The argument that military judges are principal officers is far from frivolous. It proceeds by analogizing military judges to Article III circuit and district judges, who are principal officers, [n.7] and to Article I Tax Court judges, who Freytag suggests are principal officers too (since, Freytag held, Tax Court judges may appointinferior officers). In terms of the factors identified in Morrison v. Olson as significant to determining the Appointments Clause status of a federal officer, the office of military judge is not "limited in tenure," as that phrase was used in Morrison to describe "appoint[ment] essentially to accomplish a single task [at the end of which] the office is terminated." 487 U. S., at 672. Nor are military judges "limited in jurisdiction," as used in Morrison to refer to the fact that an independent counsel may investigate and prosecute only those individuals, and for only those crimes, within the scope of the jurisdiction granted by the special three judge appointing court. See ibid. Over the cases before them, military judges would seem to be no more "limited [in] duties" than lower Article III or Tax Court judges. Ibid., at 671. And though military judges are removable, the same is true of "most (if not all) principal officers in the Executive Branch." Id., at 716 (Scalia, J., dissenting) (emphasis deleted).

The argument that military judges are principal officers, however, is not without response. Since Article I military judges are much more akin to Article I Tax Court judges than lower Article III judges, the analogy to Tax Court judges proves nothing if Tax Court judges are inferior officers, which they may be. The history that justifies declaring the judges of "inferior" Article III courts to be principal officers is not available for Tax Court judges, and though Freytag holds that the Tax Court is a "Cour[t] of Law" that can appoint inferior officers, it may be that the Appointments Clause envisions appointment of some inferior officers by other inferior officers.

But even if Tax Court judges are principal officers, military trial judges compare poorly with them, because not only the legal rulings of military trial judges but also their factfinding and sentencing are subject to de novo scrutiny by the Courts of Military Review. See 10 U.S.C. § 866(c). Though the powers of Court of Military Review judges are correspondingly greater, they too are distinguishable from Tax Court judges. First, Tax Court judges are removable only for cause, see 26 U.S.C. § 7443(f), while Court of Military Review judges may be freely "detail[ed]" by the relevant Judge Advocate General to non judicial assignments. [n.8] See ante, at 8. Second, Tax Court judges serve fixed 15-year terms, see 26 U.S.C. § 7443(e), while Court of Military Review Judges have no fixed term of office and typically serve for far less than 15 years. [n.9] See Brief for Petitioners 5 (military judges "often serve terms of two, three, or four years").

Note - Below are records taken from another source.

hexagonal CrMoRu6 (P-6m2, no. 187), under uniaxial strain of +1% in the [11-20] direction / r²SCAN+SOC / density of states within about 0.2 eV of the Fermi level: 1.051 states/eV per atom
rhombohedral CuCN2 (R-3m, no. 166) / r²SCAN+D3(BJ) / density of states within about 0.2 eV of the Fermi level: 0.483 states/eV per atom / mean Fermi velocity: 3.923 10⁵ m/s
orthorhombic CaCu3PdZn2 (Fmm2, no. 42), (001) plane strained biaxially by -0.8% / vdW-DF (remark: doubtful) / density of states within about 0.2 eV of the Fermi level: 0.343 states/eV per atom
rhombohedral SbNiF6 (R-3, no. 148), at 6 GPa / SCAN / density of states within about 0.2 eV of the Fermi level: 0.227 states/eV per atom / spin polarisation near the Fermi level: -85.55 % / largest spin moment on one atom: 1.704 μB
tetragonal Sb2InSn (P4/mmm, no. 123), (001) plane strained biaxially by -2% / r²SCAN (remark: doubtful: the k-mesh, or the interpolation on it, may be too coarse) / density of states within about 0.2 eV of the Fermi level: 0.460 states/eV per atom / mean Fermi velocity: 9.358 10⁵ m/s
tetragonal AuSn2Bi (P4/mmm, no. 123) / TM / density of states within about 0.2 eV of the Fermi level: 0.484 states/eV per atom / mean Fermi velocity: 10.01 10⁵ m/s
Mo8Ni (I4/mmm) / r²SCAN / density of states within about 0.2 eV of the Fermi level: 0.980 states/eV per atom / shear modulus (Hill average): 86.49 GPa / Young's modulus (Hill average): 233.6 GPa / elastic constant C11: 380.8 GPa / elastic constant C12: 195.1 GPa / elastic constant C13: 194.8 GPa
orthorhombic TiNbRu3Al3 (Pmm2, no. 25) / r²SCAN / density of states within about 0.2 eV of the Fermi level: 0.681 states/eV per atom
crystal  symmetry  case  method  remark  result
hexagonal WNbS4  P-6m2  Sb_{Nb} defect, site fraction 1/4  GFN1-xTB (tight binding)  -  density of states within about 0.4 eV of the Fermi level 0.364 states/eV per atom
tetragonal yttrium nickel borocarbide (YNi2B2C)  I4/mmm  -  DFT (PBEsol)  -  density of states within about 0.4 eV of the Fermi level 0.389 states/eV per atom
trigonal Al6N5P  P3m1  -  DFT (PBEsol)  -  density of states within about 0.4 eV of the Fermi level 0.079 states/eV per atom
AuBeSb  Cmc21  neutral Au-on-Sb antisite, 24-atom cell  revPBE  -  density of states within about 0.4 eV of the Fermi level 0.188 states/eV per atom
Ag6InSn  Pmm2  neutral Sn vacancy, 32-atom cell  revPBE  -  density of states within about 0.4 eV of the Fermi level 0.280 states/eV per atom
trigonal ordered HfSe1.2Te0.8  P3m1  In_{Hf} defect (site 5 of 5), 6.67% In-doped  PBE+D3(BJ)  -  density of states within about 0.4 eV of the Fermi level 0.231 states/eV per atom
Li4Mg3Cd  R-3m  In substituting for Mg (8-fold site), 1 in 12  LAK  -  density of states within about 0.4 eV of the Fermi level 0.333 states/eV per atom
monoclinic ordered Hf0.25Ti0.75N  C2/m  O_{N} defect (next to 2 Hf and 4 Ti), 6.25% O-doped  r2SCAN meta-GGA  -  density of states within about 0.4 eV of the Fermi level 0.391 states/eV per atom
hexagonal NbTaCP  P-6m2  -  DFT (PBE)  -  density of states within about 0.4 eV of the Fermi level 0.468 states/eV per atom; energy of mixing from TaNbC2 and TaNbP2 in the P-6m2 structure 341.6 meV/atom
orthorhombic Ni8CoFe3  Cmmm  neutral Va_{Ni} defect (site 2 of 3), 24-atom host supercell  DFT (PBE)  -  density of states within about 0.4 eV of the Fermi level 0.818 states/eV per atom; spin polarisation near the Fermi level -55.11 %; net spin moment of the cell 30.13 μB; largest spin moment on one atom 2.933 μB
SnGeSi4  Cm  In substituting for Si (site 3 of 8), 1 in 24  r2SCAN meta-GGA  doubtful  density of states within about 0.4 eV of the Fermi level 0.099 states/eV per atom
trigonal NbTi5N6  P-3m1  Zr_{Nb} defect, site fraction 1/4  DFT (PBEsol)  -  density of states within about 0.4 eV of the Fermi level 0.409 states/eV per atom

1. gas-phase dissociative ionization e⁻ + Si(vinyl)F → Si(vinyl)⁺ + F + 2 e⁻: PBE0-D3(BJ)//ωB97X-D3(BJ) (remark: not checked against measurements) 0 K thermochemical threshold energy 12.91 eV
2. TaF4(thf)⁻/TaF5(thf) DEA channel (gas phase, F atom loss, product anion as loosely associated fragments), thf: tetrahydrofuran: ωB97M-V//ωB97X-D3(BJ) (remark: not checked against measurements) 0 K thermochemical threshold energy 5.02 eV
3. gas-phase ion-pair formation e⁻ + i-C4H10 → iPr⁺ + CH3⁻ + e⁻, parent molecule: isobutane: ωB97M-V//ωB97X-D3(BJ) (remark: not checked against measurements) 0 K thermochemical threshold energy 10.88 eV
4. gas-phase dissociative electron attachment e⁻ + ZnEt(SMe) → Zn(SMe) + C2H5⁻: PBE0-D3(BJ)//ωB97X-D3(BJ) (remark: not checked against measurements) 0 K thermochemical threshold energy 3.08 eV
5. the gas-phase dissociative ionization e⁻ + Ru(allyl)(CO) → Ru(CO)⁺ + allyl + 2 e⁻: ωB97M-V//ωB97X-D3(BJ) (remark: not checked against measurements) 0 K thermochemical threshold energy 10.24 eV
6. gas-phase dissociative ionization e⁻ + AlMe(NEtMe) → AlMe + NEtMe⁺ (rearranged) + 2 e⁻: ωB97M-V//ωB97X-D3(BJ) (remark: not checked against measurements) 0 K thermochemical threshold energy 7.37 eV
7. reaction La(SiH3)Cl2(g) + e⁻ → LaCl2(g) + SiH3⁻(g): r²SCAN-D4//ωB97X-D3(BJ) (remark: not checked against measurements) 0 K thermochemical threshold energy 0.92 eV
8. the gas-phase dissociative ionization e⁻ + Ru(allyl)Br → RuBr⁺ + allyl + 2 e⁻: r²SCAN-D4//ωB97X-D3(BJ) (remark: not checked against measurements) 0 K thermochemical threshold energy 11.14 eV
9. the gas-phase dissociative ionization e⁻ + AlCl(NMe2) → AlCl⁺ + NMe2 + 2 e⁻: CCSD(T)//ωB97X-D3(BJ) (remark: not checked against measurements) 0 K thermochemical threshold energy 11.18 eV
10. the gas-phase dissociative ionization e⁻ + VO(OMe)2 → VO(OMe) + OCH3⁺ (rearranged) + 2 e⁻: B2GP-PLYP-D3(BJ)//ωB97X-D3(BJ) (remark: not checked against measurements) 0 K thermochemical threshold energy 11.70 eV
11. gas-phase dissociative electron attachment e⁻ + BH2(OMe) → BH2⁻ + OCH3: B2GP-PLYP-D3(BJ)//ωB97X-D3(BJ) (remark: not checked against measurements; a ground state's spin is unsure) 0 K thermochemical threshold energy 5.81 eV
12. the gas-phase ion-pair formation e⁻ + SiH(NMe2) → Si(NMe2)⁺ + H⁻ + e⁻: B2GP-PLYP-D3(BJ)//ωB97X-D3(BJ) (remark: not checked against measurements) 0 K thermochemical threshold energy 8.96 eV
13. gas-phase dissociative electron attachment e⁻ + SnMe3Br → SnMe2Br + CH3⁻: CCSD(T)//ωB97X-D3(BJ) (remark: not checked against measurements) 0 K thermochemical threshold energy 2.91 eV
14. gas-phase ion-pair formation e⁻ + Mo(MeCp)(CO)(NO) → Mo(CO)(NO)⁺ + MeCp⁻ + e⁻: B2GP-PLYP-D3(BJ)//ωB97X-D3(BJ) (remark: not checked against measurements; the double hybrid and the other functionals disagree) 0 K thermochemical threshold energy 11.18 eV
15. the gas-phase dissociative electron attachment e⁻ + ZnHF → ZnF⁻ + H: CCSD(T)//ωB97X-D3(BJ) (remark: not checked against measurements) 0 K thermochemical threshold energy 1.53 eV
16. the gas-phase dissociative electron attachment e⁻ + AlH2(NMe3) → AlH(NMe3)⁻ (as loosely held pieces) + H: PBE0-D3(BJ)//ωB97X-D3(BJ) (remark: not checked against measurements) 0 K thermochemical threshold energy 2.81 eV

Computed values

spinel Mn2CoO4 by HSE06, on the structure from r2SCAN+U, of the electrons alone, at long wavelengths → refr. index 2.209, refractive index anisotropy (Δn) 0.295
phenacite (Be2SiO4) by r2SCAN, of the electrons alone, at long wavelengths → refr. index 1.656, refractive index anisotropy (Δn) 0.014 [observed: refractive index = 1.65 (phenacite, at 589 nm, single value), size of the birefringence = 0.016 (phenakite, single crystal, at 589 nm)]
C4HN5 (P21/c, no. 14) by r2SCAN, of the electrons alone, at long wavelengths → refr. index 1.649, refractive index anisotropy (Δn) 0.308
NaGe3P3 (Pmc21, no. 26) by r2SCAN, of the electrons alone, at long wavelengths → refr. index 2.899, refractive index anisotropy (Δn) 0.592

"The line between `inferior' and `principal' officers is one that is far from clear," Morrison, 487 U. S., at 671, and though there is a good deal of force to the argument that military judges, at least those on the Courts of Military Review, are principal officers, it is ultimately hard to say with any certainty on which side of the line they fall. The Court has never decided how to resolve doubt in this area; the Morrison Court did not address this issue since it understood the independent counsel to be "clearly" an inferior officer. Ibid. Forced to decide

now, I agree with the approach offered by then Judge Ginsburg in her Court of Appeals opinion in the independent counsel case. "Where . . . the label that better fits an officer is fairly debatable, the fully rational congressional determination surely merits . . . tolerance." In re Sealed Case, 838 F. 2d 476, 532 (CADC 1988) (R. B. Ginsburg, J., dissenting), rev'd sub nom. Morrison v. Olson, 487 U.S. 654 (1988). Since the chosen method for selecting military judges shows that neither Congress nor the President thought military judges were principal officers, and since in the presence of doubt deference to the political Branches' judgment is appropriate, I conclude that military judges are inferior officers for purposes of the Appointments Clause.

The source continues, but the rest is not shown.